What you return must match the records exactly.
== Segment start ==
First-principles data

| crystal | symmetry | system | functional | remark | defect formation enthalpy ΔH_f [eV] |
|---|---|---|---|---|---|
| OsTlO3 | R-3 | neutral O vacancy, 40-site supercell, all Δμ = 0 relative to the elemental phases | rMS-RPBEl | doubtful: it includes the strain energy of another functional's geometry | 2.5 |
| Ti6GaSn2 | P31m | neutral Sn-on-Ti antisite (11-fold site), 27-site supercell, all Δμ = 0 relative to the elemental phases | DFT (PBEsol) | - | 1.5 |
| NbTi3O8 | Pmm2 | neutral Ti self-interstitial, 24-site supercell, all Δμ = 0 relative to the elemental phases | PET-MAD-S 1.6 (machine-learned potential) | - | 1.3 |
| Zr3WN6 | Cmc21 | neutral N vacancy (site 3 of 4), 40-site supercell, all Δμ = 0 relative to the elemental phases | MACE-MPA-0 (machine-learned potential) | - | 1.5 |
| Li2ScMnSe4 | P2/m | neutral Sc vacancy, 32-site supercell, all Δμ = 0 relative to the elemental phases | DFT (PBEsol) | - | 5.7 |
| In3Al3As4Sb2 | Cm | neutral Sb-on-In antisite (next to 3 As and 1 Sb), 36-site supercell, all Δμ = 0 relative to the elemental phases | r2SCAN meta-GGA | - | 1.9 |
| BaFeO6I | P312 | neutral Ba interstitial, 27-atom cell, from the pure elements | HSE06 hybrid DFT | not the ground state; doubtful: it includes the strain energy of another functional's geometry | -1.7 |
| CuGa2Te4 | I-42m | neutral H interstitial, 35-site supercell, all Δμ = 0 relative to the elemental phases | r2SCAN meta-GGA | - | 0.4 |
| La3Rh2AgIn3 | P31m | neutral La-on-In antisite, 27-site supercell, all Δμ = 0 relative to the elemental phases | HSE06 hybrid DFT | doubtful: it includes the strain energy of another functional's geometry | 0.8 |
| W3Ge | Pm-3n | neutral W vacancy, 32-atom cell, W-rich growth conditions | PET-OMat-S (machine-learned potential) | - | 1.3 |
| NbMoS2Se2 | P-1 | neutral Nb vacancy, 24-atom cell, from the pure elements | r²SCAN+rVV10 | - | 5.7 |
| Rb2LiAlH6 | P-3m1 | neutral O interstitial, 60-atom cell, from the pure elements | r²SCAN+rVV10 | - | -3.9 |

First-principles data

## Ni2Ca3N3 (space group #139)
r2SCAN results
volume per atom: 15.1 A^3/atom

## Os4SrSb12 (space group #204)
r2SCAN results
volume per atom: 24.3 A^3/atom

## FeCuSmBaO5 (space group #99)
r2SCAN results
volume per atom: 13.1 A^3/atom

## Ni3V2P3 (space group #38)
r2SCAN results
volume per atom: 12.6 A^3/atom

## NaCdN3O6 (space group #146)
r2SCAN results
volume per atom: 13.5 A^3/atom

## Ag3TaHf2Lu2 (space group #129)
r2SCAN results
volume per atom: 20.9 A^3/atom

## ordered Mg0.5Cd0.5Ag (space group #225)
r2SCAN results
volume per atom: 18.3 A^3/atom
lab value: volume 18.29 Å³/atom (diffraction)

## AgI (space group #186)
r2SCAN+rVV10 results
volume per atom: 31.8 A^3/atom
lab value: AgI (P6mm): volume 34.45 Å³/atom (diffraction)

## MnLiF3 (space group #161)
r2SCAN+U results
volume per atom: 11.0 A^3/atom

## Pb5O9C2 (space group #14)
r2SCAN+rVV10 results
volume per atom: 17.5 A^3/atom

## HgXe3 (space group P63/mmc)
r2SCAN+D4 results
volume per atom: 75.0 A^3/atom

## alpha2-GaTi3
r2SCAN results
volume per atom: 16.2 A^3/atom
lab value: volume 16.54 Å³/atom (diffraction)

## AlRu2Si2 (space group #164)
r2SCAN results
volume per atom: 14.3 A^3/atom

## NbSbO4 (space group #15)
HSE06 results
volume per atom: 13.7 A^3/atom
lab value: NbSbO4 (Pna21): volume 13.47 Å³/atom (diffraction)

## Zr3TaCN3 (space group Pm-3m)
r2SCAN results
volume per atom: 11.9 A^3/atom

## Al(HF2)F2 (space group Cccm)
r2SCAN results
volume per atom: 10.2 A^3/atom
== Segment end ==
REPLY:
First-principles data

| crystal | symmetry | system | functional | remark | defect formation enthalpy ΔH_f [eV] |
|---|---|---|---|---|---|
| OsTlO3 | R-3 | neutral O vacancy, 40-site supercell, all Δμ = 0 relative to the elemental phases | rMS-RPBEl | doubtful: it includes the strain energy of another functional's geometry | 2.5 |
| Ti6GaSn2 | P31m | neutral Sn-on-Ti antisite (11-fold site), 27-site supercell, all Δμ = 0 relative to the elemental phases | DFT (PBEsol) | - | 1.5 |
| NbTi3O8 | Pmm2 | neutral Ti self-interstitial, 24-site supercell, all Δμ = 0 relative to the elemental phases | PET-MAD-S 1.6 (machine-learned potential) | - | 1.3 |
| Zr3WN6 | Cmc21 | neutral N vacancy (site 3 of 4), 40-site supercell, all Δμ = 0 relative to the elemental phases | MACE-MPA-0 (machine-learned potential) | - | 1.5 |
| Li2ScMnSe4 | P2/m | neutral Sc vacancy, 32-site supercell, all Δμ = 0 relative to the elemental phases | DFT (PBEsol) | - | 5.7 |
| In3Al3As4Sb2 | Cm | neutral Sb-on-In antisite (next to 3 As and 1 Sb), 36-site supercell, all Δμ = 0 relative to the elemental phases | r2SCAN meta-GGA | - | 1.9 |
| BaFeO6I | P312 | neutral Ba interstitial, 27-atom cell, from the pure elements | HSE06 hybrid DFT | not the ground state; doubtful: it includes the strain energy of another functional's geometry | -1.7 |
| CuGa2Te4 | I-42m | neutral H interstitial, 35-site supercell, all Δμ = 0 relative to the elemental phases | r2SCAN meta-GGA | - | 0.4 |
| La3Rh2AgIn3 | P31m | neutral La-on-In antisite, 27-site supercell, all Δμ = 0 relative to the elemental phases | HSE06 hybrid DFT | doubtful: it includes the strain energy of another functional's geometry | 0.8 |
| W3Ge | Pm-3n | neutral W vacancy, 32-atom cell, W-rich growth conditions | PET-OMat-S (machine-learned potential) | - | 1.3 |
| NbMoS2Se2 | P-1 | neutral Nb vacancy, 24-atom cell, from the pure elements | r²SCAN+rVV10 | - | 5.7 |
| Rb2LiAlH6 | P-3m1 | neutral O interstitial, 60-atom cell, from the pure elements | r²SCAN+rVV10 | - | -3.9 |

First-principles data

## Ni2Ca3N3 (space group #139)
r2SCAN results
volume per atom: 15.1 A^3/atom

## Os4SrSb12 (space group #204)
r2SCAN results
volume per atom: 24.3 A^3/atom

## FeCuSmBaO5 (space group #99)
r2SCAN results
volume per atom: 13.1 A^3/atom

## Ni3V2P3 (space group #38)
r2SCAN results
volume per atom: 12.6 A^3/atom

## NaCdN3O6 (space group #146)
r2SCAN results
volume per atom: 13.5 A^3/atom

## Ag3TaHf2Lu2 (space group #129)
r2SCAN results
volume per atom: 20.9 A^3/atom

## ordered Mg0.5Cd0.5Ag (space group #225)
r2SCAN results
volume per atom: 18.3 A^3/atom
lab value: volume 18.29 Å³/atom (diffraction)

## AgI (space group #186)
r2SCAN+rVV10 results
volume per atom: 31.8 A^3/atom
lab value: AgI (P6mm): volume 34.45 Å³/atom (diffraction)

## MnLiF3 (space group #161)
r2SCAN+U results
volume per atom: 11.0 A^3/atom

## Pb5O9C2 (space group #14)
r2SCAN+rVV10 results
volume per atom: 17.5 A^3/atom

## HgXe3 (space group P63/mmc)
r2SCAN+D4 results
volume per atom: 75.0 A^3/atom

## alpha2-GaTi3
r2SCAN results
volume per atom: 16.2 A^3/atom
lab value: volume 16.54 Å³/atom (diffraction)

## AlRu2Si2 (space group #164)
r2SCAN results
volume per atom: 14.3 A^3/atom

## NbSbO4 (space group #15)
HSE06 results
volume per atom: 13.7 A^3/atom
lab value: NbSbO4 (Pna21): volume 13.47 Å³/atom (diffraction)

## Zr3TaCN3 (space group Pm-3m)
r2SCAN results
volume per atom: 11.9 A^3/atom

## Al(HF2)F2 (space group Cccm)
r2SCAN results
volume per atom: 10.2 A^3/atom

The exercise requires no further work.